Career fairs can be a considerable investment – time, money, resources, energy – but, can be well worth it!  Here are 3 tips to help you make the most of the experience:

1. Do your homework

In the same way that you would hope students have researched your company and the opportunities you have available, be sure to do some homework of your own:

  • Think about: How many students are expected?  What programs have been targeted?  How do specific programs connect to your opportunities (be sure to think outside of the box here)?   Do organizers anticipate peak periods?
  • Consider:  What students might already know about your company – either from the website or other engagement opportunities you have had on campus.  Are there messages you want to reinforce, make sure they haven’t missed, or new things you want to highlight/introduce?
  • Be Aware of: What other employers will be there?  Are they looking for similar talent?

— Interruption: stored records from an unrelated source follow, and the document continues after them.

Simulation summary

| formula | symmetry | system | lab value | theory | result |
|---|---|---|---|---|---|
| trigonal MgHg5S3Se3 | No. 156 | - | - | r²SCAN | density 6.904 g/cm³; mean distance to the nearest neighbour 2.579 Å; lattice constant a 4.256 Å; lattice constant c 20.86 Å; mean distance from the Hg site to its 4 nearest neighbours 2.623 Å |
| tetragonal Ga4NP2Sb | No. 115 | - | - | r²SCAN | density 5.072 g/cm³; mean distance to the nearest neighbour 2.286 Å; lattice constant a 3.830 Å; lattice constant c 10.63 Å; mean distance from the Ga site to its 4 nearest neighbours 2.342 Å |
| CuPbH3 | Pm-3m | - | - | GGA-PBEsol | density 8.930 g/cm³; mean distance to the nearest neighbour 2.007 Å; lattice constant a 3.706 Å; mean distance from the Pb site to its 12 nearest neighbours 2.621 Å |
| Ag2Al3 | P-3m1 | - | - | GGA-PBE | density 5.404 g/cm³; mean distance to the nearest neighbour 2.615 Å; lattice constant a 4.393 Å; lattice constant c 5.455 Å; mean distance from the Al site to its first shell of neighbours 2.878 Å |
| tetragonal WO3 | No. 129 | - | a = 5.25, c = 3.915 Å (tetragonal, above 700 °C); WO3 (P21/c): density = 7.16 g/cm³ (crystalline, approximate) | GGA-PBEsol | density 6.907 g/cm³; mean distance to the nearest neighbour 1.837 Å; lattice constant a 5.338 Å; lattice constant c 3.913 Å; shortest distance from W to another atom 1.772 Å |
| SnGe2TiO8 | Cmm2 | - | - | GGA-PBEsol | density 5.879 g/cm³; mean distance to the nearest neighbour 1.914 Å; lattice constant a 6.412 Å; lattice constant b 6.456 Å; lattice constant c 6.002 Å; mean distance from the Ti site to its 6 nearest neighbours 1.960 Å |
| orthorhombic Pt2GeSi | No. 31 | - | - | GGA-PBE | density 12.65 g/cm³; mean distance to the nearest neighbour 2.480 Å; lattice constant a 3.665 Å; lattice constant b 5.805 Å; lattice constant c 6.058 Å; mean distance from the Pt site to its 10 nearest neighbours 2.738 Å |
| NaCl-type NaH | - | -1.5% equibiaxial strain in (001) | unstrained NaH (rock-salt, Fm-3m): density = 1.4 g/cm³ | GGA-PBEsol | density 1.479 g/cm³; mean distance to the nearest neighbour 2.361 Å; shortest distance from Na to its first shell of neighbours 2.361 Å; longest distance from Na to its first shell of neighbours 2.416 Å; strain normal to the (001) plane 0.790 % |
| tetragonal CsLiTa2O6 | No. 123 | - | - | GGA-PBEsol | density 7.667 g/cm³; mean distance to the nearest neighbour 2.169 Å; lattice constant a 5.686 Å; lattice constant c 4.004 Å; mean distance from the Cs site to its 12 nearest neighbours 2.871 Å |
| SnSe2 | I-42d | - | SnSe2 (trigonal, P-3m1): density = 6.01 g/cm³ | GGA-PBE | density 4.466 g/cm³; mean distance to the nearest neighbour 2.573 Å; lattice constant a 6.271 Å; lattice constant c 10.46 Å; mean distance from the Sn site to its 4 nearest neighbours 2.573 Å |
| monoclinic HgCdSeTe | No. 6 | - | - | r²SCAN | density 6.681 g/cm³; mean distance to the nearest neighbour 2.722 Å |
| V3ReS6Se2 | P3m1 | - | - | PBE+D3(BJ) | density 5.632 g/cm³; mean distance to the nearest neighbour 2.375 Å; lattice constant a 3.163 Å; lattice constant c 23.46 Å; mean distance from the V site to its 6 nearest neighbours 2.365 Å |
| hexagonal VWC2 | No. 187 | - | - | GGA-PBEsol | density 9.604 g/cm³; mean distance to the nearest neighbour 2.034 Å; lattice constant a 3.524 Å; lattice constant c 4.161 Å; mean distance from the V site to its 4 nearest neighbours 2.046 Å |
| trigonal Bi5GaSe4Te5 | No. 156 | - | - | r2SCAN+D3(BJ) | density 7.412 g/cm³; mean distance to the nearest neighbour 2.945 Å; lattice constant a 4.222 Å; lattice constant c 30.02 Å; mean distance from the Ga site to its 6 nearest neighbours 2.844 Å |
| Ga6P3As2Sb | P1 | - | - | r²SCAN | density 4.846 g/cm³; mean distance to the nearest neighbour 2.399 Å; lattice constant a 3.984 Å; lattice constant b 6.904 Å; lattice constant c 10.53 Å; mean distance from the Ga site to its 4 nearest neighbours 2.442 Å |
| Heusler VFe2Al | - | - | a = 5.76 Å | GGA-PBEsol | density 7.022 g/cm³; mean distance to the nearest neighbour 2.442 Å; lattice constant a 5.640 Å; mean distance from the Fe site to its 8 nearest neighbours 2.442 Å |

What sets you apart?

These questions will help you to manage your expectations, allocate resources appropriately, and ensure your messaging is on point for the audience – particularly, how you will pitch/talk about your company in the first 30 seconds of meeting a prospective candidate.

2. Make it about the experience, building rapport and creating awareness

This is crucial for hard to fill rolls, in lesser known industries or where competition for talent can be fierce.  The more targeted and genuine the connection, the more likely it is that you are on track to identify the talent you are seeking.

You probably already know how unlikely it is that you will identify and hire a candidate solely based on the minute or two you connect at a career fair.  But, they can be an important building block in the recruitment process.

A few suggestions to help set the tone:

  • Avoid making the table at your booth a barrier – step out front when talking to a student.  Or better yet, put it off to the side.
  • Greet students warmly and with purpose – you might want to have a few questions to ask to get the conversation flowing and away from awkward starts from nervous students like “What does your company do?” These help set a bit of a stage and might even inform the focus of your ‘pitch’
  • Keep talking with your colleagues/checking your phone to a minimum – though seemingly not a big deal, they can make you seem unavailable or unapproachable.
  • Consider bringing more than just other recruiters/hiring managers – Students like to have the opportunity to get a feel for what it might look and feel like to work for your company.  It may not seem like rocket science, but engaging recent hires or alumni in the process can be really helpful.

These tactics complemented by doing your best to put a seemingly nervous candidate at ease; exposing an early year student to opportunities they may not yet have thought of; or rewarding genuine curiosity and interest with some extra time/feedback are all strategies to establish a strong connection with students and give them a good first taste of the candidate experience within your organization.

Remember, even if a student is seemingly not a good fit for roles you have available right now - they could be down the line… or, have friends who are.

3. Be clear on your goals and next steps

Set clear expectations for what you would like to get out of the event and for what next steps with potential candidates will look like–applying on-line, connecting with you on LinkedIn, attending an information session/networking event, etc.

Decide how you will communicate about these next steps to potential candidates – do you have collateral like a postcard pointing them to your opportunities, a contact sheet, an iPad for you to send you a LinkedIN  request etc.

Thinking these things through will help to ensure that you are getting the most from the experience. And of course, provide a few markers to temperature gauge, make adjustments and evaluate your success for future events.